Pixar Animation Studios has achieved remarkable success by anthropomorphizing everything from automobiles to tropical fish. Things get more abstract in their latest feature, Inside Out, which imagines the conflicting emotions of 11-year-old Riley Anderson as a quintet of luminous humanoids: Joy (Amy Poehler), Sadness (Phyllis Smith), Fear (Bill Hader), Anger (Lewis Black), and Disgust (Mindy Kaling). The fivesome squabble for control of Riley’s actions at the control panel in “Headquarters,” with each striving to produce memories embodied as colorful orbs.

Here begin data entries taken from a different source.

Computed values

Nd$_2$SbO$_2$ [I4/mmm, No. 139] ((110) plane strained biaxially by -1%) was studied in PET-OMat-S (machine-learned potential), where its volume per atom equals 22 A^3/atom.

Calculated properties

compound  symmetry  system  functional  remark  volume [Å³/atom]  lab value
Ni3SeS  No. 146  superlattice period 1 + 1  DFT-PBEsol  -  13.6  -
CaBr2  No. 225  -  CHGNet 0.3.0 (machine-learned potential)  -  30.4  CaBr2 (Pnnm): volume = 32.74 Å³/atom (diffraction)
Cr4CN3  No. 65  -  MACE-MPA-0 (machine-learned potential)  not the ground state  8.2  -
MgCdPbZnTe4  No. 8  superlattice period 1 + 1  DFT-PBE  -  35.8  -
TaNbCN  No. 156  superlattice period 1 + 1  DFT-PBEsol  -  11.0  -
Cd4S2TeSe  No. 115  superlattice period 2 + 2  PET-MAD-S 1.6 (machine-learned potential)  -  28.5  -
CsSnBrCl2  No. 123  -  DFT-PBEsol  -  35.2  -
Ti2TaNbRu4  P4/mmm  1 + 1 superlattice  MACE-MPA-0 (machine-learned potential)  -  15.2  -
Pb2HfZrO6  No. 99  superlattice period 2 + 2  SevenNet-l3i5+D3(BJ) (machine-learned potential)  -  14.6  -
A-type Sc2O3  -  -  DFT-PBEsol  -  10.9  Sc2O3 (Ia-3): volume = 11.89 Å³/atom (296 K, diffraction)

Everyone seems content with their role, until Sadness grows restless with de facto ringleader Joy’s attempts to restrain her. This coincides with Riley’s family moving from rural Minnesota to San Francisco, which unsurprisingly provokes a crisis for the change-averse tweenager. Through a series of mishaps, Joy and Sadness are ejected from Headquarters and into Riley’s wider mindscape, forcing them on a journey through Long-Term Memory and other perilous environs. Along the way, they encounter Riley’s nearly forgotten imaginary friend Bing-Bong (Richard Kind), who is helpful but of questionable value as a guide.
The most conspicuous triumph of Inside Out is its sheer inventiveness. Recalling Norton Juster’s novel The Phantom Tollbooth, Riley’s interior life is visualized as a wondrous fantasy landscape with a complex society and infrastructure. (The conceit leads to some delicious visual and conceptual gags, not to mention groan-worthy puns.) As one might expect from a Pixar feature, however, the visceral appeal of Inside Out’s glorious design and charming characters conceals a poignant and emotionally sophisticated story. The film eventually reveals itself as a fable about growing up, and in particular about confronting the challenges of more adult, multifaceted feelings that defy simple labels. It’s the kind of inspired, textured family filmmaking that defines Pixar, and Inside Out is one of their most ingenious creations yet.
Inside Out opens in wide release on Friday, June 19.